- WHAT TO WORK ON -
For the listing below, output exactly the lines from the line with "SnGeO3 & R-3" up to and including the line with "NiSiZr & #139", and no other lines.

----

PET-OMAD-S+D3(BJ) (machine-learned potential) gives MoSSe [#187] (at 3 GPa) a lowest optical phonon at the zone centre (negative if imaginary) of 44.74 cm⁻¹. MACE-MPA-0 (machine-learned potential) predicts that InBP2 [#160] has an elastic constant C44 of 23.89 GPa. PET-OMAD-S (machine-learned potential) gives Zn3GaN [Pm-3m] an energy of formation of 0.33 eV/atom. r²SCAN predicts that cubic barium zirconate [#221] (starting from the R3m structure) has a volume of 14.9 Å³/atom. When BaZrO3 (Pm-3m) is measured, the volume is 14.73 Å³/atom (diffraction). GGA-PBE predicts that InGa2P3 [#146] (with the lattice vectors of InGa2As3) has a calculated band gap of 0.43 eV. r²SCAN gives La2Pd3IrPb4 [P4mm] a calculated band gap of 0.00 eV. PBE+D3(BJ) predicts that GaBNSb [#187] has a lowest optical phonon at the zone centre (negative if imaginary) of -219.6 cm⁻¹. LDA predicts that B11 ZrAg [#129] has a density of states within about 0.2 eV of the Fermi level of 0.575 states/eV per atom and a mean Fermi velocity of 4.904 10⁵ m/s. GGA-PBEsol gives L10 CoPt [#123] (FM spin arrangement) a lattice constant a of 2.659 Å, a lattice constant c of 3.673 Å, a density of 16.24 g/cm³ and a mean distance to the nearest neighbour of 2.628 Å. Experimentally, CoPt (P4/mmm) has a = 2.691, c = 3.684 Å (diffraction). Experimentally, CoPt (phase not stated) has a density of 15.74 g/cm³ (annealed, partially ordered). GGA-PBE predicts that Fe4Co3Pd [Im-3m] (+3% uniaxial strain along [111]) has a net moment of 2.08 μB/atom. GGA-PBE predicts that KLaSn2O6 [Fm-3m] has a shear modulus (Hill average) of 85.37 GPa, a Young's modulus (Hill average) of 214.8 GPa, an elastic constant C12 of 80.63 GPa, an elastic constant C44 of 76.39 GPa and a transverse speed of sound in a polycrystal of 3.721 km/s. EAM (force field) gives FePtNi2 [#166] (+1% strain applied along the [0001] axis) an energy relative to the unstrained cell of 0.789 meV/atom and a uniaxial stress, positive in tension of 2.101 GPa. GGA-PBE predicts that rhombohedral antimony (+1% strain applied along the [11-20] axis) (remark: without LO-TO splitting) has a top optical phonon of 150 cm-1. In the lab, unstrained Sb (R-3m) shows a highest zone-centre phonon of 150.8 cm⁻¹ (single crystal, 290 K, femtosecond pump-probe reflectivity). non-SCC DFTB (tight binding) gives SiO2 (silica) [#141] (remark: without LO-TO splitting) a top optical phonon of 1028 cm-1. When SiO2 (rutile (stishovite), P42/mnm) is measured, the highest zone-centre phonon is 967 cm⁻¹ (Raman scattering). GGA-PBE predicts that Co2Ni2AlSi7 [#42] has a density of 4.799 g/cm³, a mean distance to the nearest neighbour of 2.322 Å, a lattice constant a of 7.642 Å, a lattice constant b of 7.661 Å, a lattice constant c of 10.85 Å and a mean distance from the Al site to its 10 nearest neighbours of 2.578 Å. PET-OMat-S (machine-learned potential) predicts that Ti6BSn2 [#189] has an energy of formation of -0.42 eV/atom. GGA-PBE gives Ge3Si3N8 [#5] (with the lattice vectors of Zr3Si3N8) a calculated smallest direct gap of 1.185 eV. rVV10 predicts that WReS2Te2 [#156] has a density of states within about 0.2 eV of the Fermi level of 0.521 states/eV per atom. TPSS gives NaI [Fm-3m] (-0.5% biaxial strain in the (111) plane) a hole mass (harmonic mean over directions) of 0.811 m_e, an energy relative to the unstrained cell of 0.296 meV/atom and a mean in-plane stress, positive in tension of -0.136 GPa. PBE0@PBE predicts that SnSiO4 [#65] has a calculated smallest direct gap of 4.759 eV. LDA gives a freestanding sheet of PtSeTe (isotropic in-plane strain of -0.5%) a density of states within about 0.2 eV of the Fermi level of 0.307 states/eV per atom. MACE-MPA-0 (machine-learned potential) gives NaReO4 (sodium perrhenate) [#141] a volume of 17.5 Å³/atom. LDA gives rhombohedral KNbO3 [R3m] (+2% biaxial strain in the (0001) plane) a calculated band gap of 2.06 eV. LDA+U predicts that H2FeO2 [#164] has an elastic constant C44 of 31.18 GPa, a largest spin moment on one atom of 3.436 μB and a Poisson's ratio (Hill average) of 0.273. In experiments on it, the ordered moment is 3.5 μB (for Fe, 10 K, neutron powder diffraction).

Crystal & Symmetry & Case & experiment & Functional & Remark & Result \\
\hline
SeZn & #59 & (010) facet, 18.4 Å thick film & SeZn (F-43m): surface energy = 0.6 J/m² ((110) face, fracture energy, fracture experiments) & WC & doubtful: it includes the strain energy of another functional's geometry & γ_surf 0.3 J m-2 \\
ordered InTe0.5Se0.5 & #8 & two-dimensional crystal, 1L nanosheet & - & rVV10 & doubtful & electron affinity χ 4.2 eV \\
GeRhY & #62 & neutral germanium-on-rhodium antisite defect (Ge(Rh)), 24-atom simulation cell, with respect to the elemental phases & - & r²SCAN & - & defect formation energy 1.6 eV \\
BaF6Pb & #148 & - & - & PBEsol+D3(BJ) & doubtful: it includes the strain energy of another functional's geometry & heat of formation -2.8 eV atom⁻¹ \\
CNSiTi3 & #164 & neutral boron in an interstitial position (B(i)), 48-atom simulation cell & - & r2SCAN+rVV10 & - & density of states within about 0.4 eV of the Fermi energy 0.350 states/eV per atom \\
Nb4Ni2S8Se3Te & #1 & - & - & r²SCAN & doubtful: it includes the strain energy of another functional's geometry & heat of formation -0.9 eV atom⁻¹ \\
Al4Ca2InPt3 & #115 & - & - & r²SCAN & - & a 4.233 angstrom; c-axis lattice parameter 10.91 angstrom \\
Y3ScAg2 & P4/mmm & (101) surface, 17.0 Å film & - & LDA & - & density of states within about 0.2 eV of the Fermi energy 1.239 states/eV per atom \\
BaAsF & Cmcm & (001) surface, 4.3 Å film & - & optPBE-vdW & - & density of states within about 0.2 eV of the Fermi energy 1.025 states/eV per atom \\
RhRu5Ta6 & #12 & (110) facet, 8.1 Å thick film & - & HSE06 & - & density of states within about 0.2 eV of the Fermi energy 0.544 states/eV per atom \\
F3MgTl & #221 & lead-for-thallium substitution (Pb(Tl)), 1 of 8 replaced & - & HSE06 & - & computed largest energy gap near the Fermi level 4.844 eV; computed E_gap (HOMO-LUMO) 0.000 eV \\
ordered MoSe0.5Te1.5 & #8 & two-dimensional crystal, 1L nanosheet & - & HSE06 & doubtful: it includes the strain energy of another functional's geometry & heat of formation -0.4 eV atom⁻¹ \\
Y3Pd2 & R-3 & Sc substituting for Y (10-fold site), 1 in 18 & - & optB88-vdW & - & density of states within about 0.4 eV of the Fermi energy 1.024 states/eV per atom \\
BiPd5Se & #123 & neutral palladium-on-bismuth antisite defect (Pd(Bi)), 28-atom simulation cell, with respect to the elemental phases & - & LDA & doubtful: it includes the strain energy of another functional's geometry & defect formation energy 1.5 eV \\
L12 CrPt3 & - & tantalum-for-platinum substitution (Ta(Pt)), 1 of 24 replaced & - & PBEsol+DMFT & - & highest long-lived on-site d-electron moment in the paramagnetic (PM) phase 3.547 Bohr magnetons; largest unscreened (instantaneous) d-shell local moment 3.784 Bohr magnetons \\
AlBi2LaO6 & #146 & - & - & PBEsol & - & a 5.833 angstrom; c-axis lattice parameter 14.44 angstrom \\
Hf5RhSb2 & #140 & (101) facet, 4.9 Å thick film & - & PBEsol & - & work function φ 4.2 eV \\
Au2Ta3 & #139 & neutral tantalum monovacancy (V(Ta)) (next to 2 Au and 12 Ta), 25-atom simulation cell & - & r²SCAN & - & density of states within about 0.4 eV of the Fermi energy 0.573 states/eV per atom \\
HfS7SeSn3 & #160 & neutral sulfur monovacancy (V(S)) (site 1 of 3), 24-atom simulation cell & - & HSE06 & - & computed largest energy gap near the Fermi level 0.544 eV; computed E_gap (HOMO-LUMO) 0.544 eV \\
SnGeO3 & R-3 & sheet, 2 layers & - & HSE06 & - & electron affinity χ 2.3 eV \\
Cu2InSn & #59 & (100) facet, 6.1 Å thick film & - & HISS+SOC & - & work function φ 4.2 eV \\
CdHg2S4Zn & #156 & (11-20) facet, 4.0 Å thick film & - & HSEsol & - & computed smallest direct gap 2.756 eV \\
NiSiZr & #139 & - & - & PET-OMat-S (machine-learned potential) & - & bulk modulus K 157 GPa \\
ClCs3F2 & #164 & (10-10) facet, 15.2 Å thick film & - & PBEsol & - & γ_surf 0.3 J m-2 \\
Ge4Pd2Pt & #166 & (10-11) facet, 13.5 Å thick film & - & r²SCAN & - & work function φ 4.7 eV \\
spinel Mg2O4V & - & chlorine-for-oxygen substitution (Cl(O)), 1 of 16 replaced & - & r²SCAN & - & density of states within about 0.4 eV of the Fermi energy 0.266 states/eV per atom; electron spin polarization in an energy window around EF 99.99 %; total spin magnetic moment of the cell 5 Bohr magnetons; maximum local spin moment 1.690 Bohr magnetons \\
Co3Fe5Pt2 & #123 & (110) facet, 7.7 Å thick film & - & r²SCAN & - & density of states within about 0.2 eV of the Fermi energy 0.537 states/eV per atom; maximum local spin moment 3.428 Bohr magnetons \\
Mo4Ta2W3 & #164 & - & - & SG4 & doubtful & density of states within about 0.2 eV of the Fermi energy 0.364 states/eV per atom \\
SrMg4Ga2 & Cmmm & - & - & PBEsol & - & density of states within about 0.2 eV of the Fermi energy 0.421 states/eV per atom; Voigt–Reuss–Hill shear modulus 27.22 GPa; Young's modulus (Voigt–Reuss–Hill average) 66.98 GPa; Poisson's ratio from the Hill-averaged bulk and shear moduli 0.230; longitudinal wave velocity of the polycrystalline aggregate 4.856 km s⁻¹; shear sound speed (polycrystalline) 2.874 km s⁻¹ \\
RhCu & I41/amd & (101) surface, 9.9 Å film & - & rVV10 & - & work function φ 5.1 eV \\
IrNb2Pd & #123 & (110) facet, 4.0 Å thick film & - & r²SCAN & doubtful & density of states within about 0.2 eV of the Fermi energy 1.164 states/eV per atom \\
Ba6F2NO3 & #12 & - & - & HISS & - & density of states within about 0.4 eV of the Fermi energy 0.178 states/eV per atom \\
When monoclinic BiSbTe3 (P21/m, no. 11) (under biaxial strain of +0.5% in the (001) plane) is calculated with HSE03, the calculated lowest direct bandgap is 0.334 eV. When monoclinic B6N5As (Cm, no. 8) is calculated with SCAN, the calculated lowest direct bandgap is 1.480 eV. We ran HSE06@PBE on tetragonal LiNbO3 (P4mm, no. 99) and found that its calculated lowest direct bandgap is 4.609 eV. Experimentally, LiNbO3 (R3c) has a smallest direct gap of 4.12 eV (optical absorption). When trigonal SnO2 (P3121, no. 152) (+1% (10-10) biaxial strain, out-of-plane dimension fixed) is calculated with r²SCAN+D3(BJ), the calculated lowest direct bandgap is 2.363 eV. Experiment gives SnO2 (P42/mnm) a band gap of 3.7 eV (n-type). We ran GLLB-SC on monoclinic HfSi2N4 (Cc, no. 9) (at a pressure of 6 GPa) and found that its calculated lowest direct bandgap is 3.984 eV. We ran DFT-r2SCAN on rhombohedral Mn2SSe (R-3m, no. 166) (under biaxial strain of +3% in the (0001) plane) and found that its calculated lowest direct bandgap is 2.120 eV. We ran DFT-HSE06 on rhombohedral PbAl2HfO6 (R32, no. 155) and found that its calculated lowest direct bandgap is 4.452 eV. When GaScN2 (P3m1) (on the lattice of GaAlN2) is calculated with GW (G₀W₀@PBE), the calculated lowest direct bandgap is 4.392 eV. We ran GFN1-xTB (tight binding) on trigonal Ge3Si5 (P3m1, no. 156) (under biaxial strain of -1% in the (0001) plane) and found that its calculated lowest direct bandgap is 0.828 eV. When HgZn3S4 (Cm) is calculated with mBJ, the calculated lowest direct bandgap is 2.466 eV. When InF3 (P321) is calculated with DFT-PBEsol, the calculated lowest direct bandgap is 3.987 eV. As measured, InF3 (R-3c) has a band gap of 8.2 eV. When monoclinic GaAlO3 (Cm, no. 8) (ε_[010] = +2%, uniaxial) is calculated with DFT (LDA), the calculated lowest direct bandgap is 2.818 eV. When GaAlO3 (alloy, R-3c) is measured, the band gap is 6.45 eV (film, XPS energy-loss onset). When cubic perovskite CsPbBr3 (at a pressure of 4.5 GPa) is calculated with DFT-PBE, the calculated lowest direct bandgap is 0.774 eV. When rhombohedral SnGeSi6 (R3m, no. 160) (+3.6% (0001) biaxial strain, out-of-plane dimension fixed) is calculated with DFT-PBE (remark: doubtful: the gap is so narrow that the bands may be crossed or inverted), the calculated lowest direct bandgap is 0.271 eV. We ran WC on hexagonal RbF (P63/mmc, no. 194) and found that its calculated lowest direct bandgap is 5.163 eV. In experiments on RbF (NaCl structure, Fm-3m), the band gap is 10.3 eV. We ran GFN1-xTB (tight binding) on a two-dimensional crystal of Mo2SSe3 (uniaxially strained by +1.5% along a shortest lattice vector) and found that its calculated lowest direct bandgap is 1.275 eV. We ran DFT-r2SCAN on tetragonal ZrO2 and found that its calculated lowest direct bandgap is 4.725 eV. In experiments on ZrO2 (tetragonal, P42/nmc), the smallest direct gap is 5.87 eV (film, nanostructure, 5 nm layers in Al2O3 nanolaminate, Al2O3 absorption subtracted, optical transmission and reflection). When rhombohedral KLiBrI (R3m, no. 160) (at a pressure of 1.5 GPa) is calculated with GLLB-SC, the calculated lowest direct bandgap is 6.683 eV. When trigonal GeInSb3S7 (P3m1, no. 156) is calculated with B3LYP, the calculated lowest direct bandgap is 1.470 eV. When orthorhombic Ga2AlAs3 (Imm2, no. 44) (under biaxial strain of +2% in the (001) plane) is calculated with HSE06@PBE, the calculated lowest direct bandgap is 1.392 eV. We ran HSEsol on tetragonal Pb2SnTiO6 (P4/mmm, no. 123) and found that its calculated lowest direct bandgap is 2.978 eV. We ran GW (G₀W₀@PBE) on Al2AsSb (P3m1) (-1% biaxial strain in the (0001) plane) and found that its calculated lowest direct bandgap is 0.936 eV. We ran HSE06@PBE on wurtzite MgTe (P63mc) and found that its calculated lowest direct bandgap is 3.135 eV. As measured, MgTe (P63mc) has a band gap of 3.49 eV (β, wurtzite, direct). When monoclinic Ge2HfN4 (Cc, no. 9) is calculated with B3LYP, the calculated lowest direct bandgap is 3.132 eV.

Calculated properties

## ordered In0.5Sc0.5N [P-4m2], on the lattice of InGaN2
MS2 results
hole mass (harmonic mean over directions): 0.971 m_e

## alpha-tin [Fd-3m], +4.5% biaxial strain in the (001) plane
GFN1-xTB (tight binding) results
volume: 35.3 Å³ per atom
observed: unstrained Sn (Fd-3m): volume 34.19 Å³/atom (diffraction)

## InCu2Ag [P-6m2]
r2SCAN results
remark: doubtful
mean Fermi velocity: 10.16 10⁵ m/s

## ZrVN [P4/nmm], on the lattice of TaVN
PBEsol results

----

- WORKED SOLUTION -
SnGeO3 & R-3 & sheet, 2 layers & - & HSE06 & - & electron affinity χ 2.3 eV \\
Cu2InSn & #59 & (100) facet, 6.1 Å thick film & - & HISS+SOC & - & work function φ 4.2 eV \\
CdHg2S4Zn & #156 & (11-20) facet, 4.0 Å thick film & - & HSEsol & - & computed smallest direct gap 2.756 eV \\
NiSiZr & #139 & - & - & PET-OMat-S (machine-learned potential) & - & bulk modulus K 157 GPa \\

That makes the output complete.